The Ohio Commission recommended paying for these changes by raising other tax rates and broadening the tax base so that the overall revenue is unaffected. Its proposal shifts tax burdens to individuals and away from businesses without giving out targeted business tax breaks.

Michigan should take note of the Ohio report. Over the long run, rather than granting millions of dollars in tax breaks under MEGA, the state should consider phasing out the tax on business personal property. This type of reform should benefit small firms and large firms across all industries. Furthermore, a phase-out would reduce administrative costs to the government and private sector and avoid questions of favoritism and corruption that can occur with more targeted programs.

Conclusion

Governor Engler says Michigan needs MEGA because 44 other states have similar programs and the state should not “unilaterally disarm” itself in the interstate war of economic development. As a response to the competition, MEGA is short-sighted, too narrowly targeted, and expensive. It will provide a large benefit to a small group of firms while not assuring that those firms will locate in the areas that most need the jobs. The 20-year eligibility period is more generous than any existing state program and will cost the state millions of dollars in foregone tax revenues.
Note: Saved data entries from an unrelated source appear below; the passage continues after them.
Simulation summary

With DFT (PBEsol), we obtain for an As_Se center in a sheet of SnSeTe (8.33% As doping) a z_max − z_min of the atomic positions of 3.535 Å, a ⟨d⟩ from the doped site to its 3 NNs of 2.687 Å and a ΔA_atom/A_atom of -0.637 %.
With DFT (PBEsol), we obtain for a S_Cl center in a sheet of VOCl (12.5% S doping) a z_max − z_min of the atomic positions of 5.147 Å, a ⟨d⟩ from the doped site to its 2 NNs of 2.196 Å and a ΔA_atom/A_atom of -1.782 %.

hybrid DFT (HSE06) predicts that silver scandium fluoride (Ag2ScF5) (space group No. 62) has a theoretical band gap of 3.8 eV.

Calculated properties

When Si2SO3 (Cc) (P1 order with 54% unlike pairs) is calculated with HSE, the calculated bandgap is 6.06 eV. We ran DD-RSH-CAM on H-type La2Si2O7 and found that its calculated bandgap is 8.60 eV. When GaAlIn3PAs4 (C2, no. 5) (under biaxial strain of -4.5% in the (100) plane, other dimensions fixed) is calculated with HSE, the calculated bandgap is 1.65 eV. We ran GW (G₀W₀@r2SCAN) on Ge3Si3N8 (R3, no. 146) ((0001) biaxial strain, ε = -1.5%) and found that its calculated bandgap is 5.19 eV. When SnZrSe2Te2 (P2/m, no. 10) (constrained to the TiSnSe2Te2 lattice) is calculated with optB88-vdW, the calculated bandgap is 0.00 eV. We ran OFR2 on InRuMg (Amm2, no. 38) and found that its calculated bandgap is 0.00 eV. We ran HSE on Zn2Mg2STe3 (R3m, no. 160) and found that its calculated bandgap is 1.40 eV. When SnPd2U2 (P4/mbm, no. 127) is calculated with HSE, the calculated bandgap is 0.00 eV. Experimentally, it has a band gap of 0 eV (a metal, no gap). We ran r²SCAN on delafossite GaCuO2 (+3.38% [1-100]/[0001] shear strain) and found that its calculated bandgap is 1.26 eV. Experimentally, unstrained GaCuO2 (R-3m) has a band gap of 2.55 eV (powder, optical absorption). When WV6Si (Pm-3, no. 200) is calculated with DFT-LDA, the calculated bandgap is 0.00 eV. When Hg3Be3SeTe5 (P3m1, no. 156) is calculated with HSEsol, the calculated bandgap is 0.31 eV. We ran HSE12s on IrPd3 (Pm-3m) (on the lattice of IrRh3) and found that its calculated bandgap is 0.00 eV.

Simulation summary

When a surface C atom (bonded to 3 H; 1.0 Å below the adsorbate-free surface's top heavy atom) beside reacted atomic F (bonded to the surface, from which CH3 came loose) on amorphous SiO2 with 4.1 Si-CH3 per nm² (coverage 0.69 per nm²) is calculated with PBEsol ΔSCF on r²SCAN+rVV10 geometries (remark: its lab check passed, but had no case like this; one small patch, and a learned potential made the glass; other products may be lower; less sure, as electrons probably drifted into a level that the hole pulls down; about the mean of a spin-split line), the core-level C 1s binding energy (from the vacuum level of the adsorbate-free surface, calibrated to one measured line) is 290.26 eV.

First-principles data

* C5H5NTe3 in P-1, at 1.5 GPa: PBE0-1/3 (remark: doubtful) calculated band gap 1.77 eV
* Hf3 P2 Sc1 in P-4m2, same cell size and shape as Hf3ScAs2: DFT-HSE06 calculated band gap 0.00 eV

Within r2SCAN, an O atom (bonded to 2 In and 2 Ga; to 1 In and 2 Ga without the defect; 2.77 Å from the defect) at interstitial H (charge -1; as H on metal; nearest metals Ga at 1.7 Å, Zn at 1.8 Å, Zn at 2.1 Å, Zn at 3.3 Å and Ga at 3.7 Å) in a-InGaZnO₄ (low density, 5.53 g/cc) (remark: not checked against measurements; a learned potential made the glass; usually not the lowest form at this charge; includes a lasting rearrangement of the glass; without the cell's charged background, about 0.2 eV higher per unit of positive charge; with the core hole its sign may differ) is found to have an initial-state O 1s binding-energy shift (relative to its element's mean in the defect-free film) of 0.19 eV and an initial-state O 1s binding-energy shift (relative to the same atom without the defect) of -0.37 eV.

Over the long run, the state should concentrate on broad-based improvements to the business climate. Phasing out the personal property tax on machines and equipment would benefit all of the large manufacturers targeted by MEGA and many other small and medium-sized businesses.

1Directory of Incentives for Business Investment, 3rd ed. National Association of State Development Agencies, 1991. We looked at the following states: Illinois, Indiana, Iowa, North Carolina, Ohio, and Pennsylvania.
2See Roy W. Bahl, “Taxation and Economic Development in Ohio: A Blueprint for the Future,” State Tax Notes, March 13, 1995, pp. 1081–1098.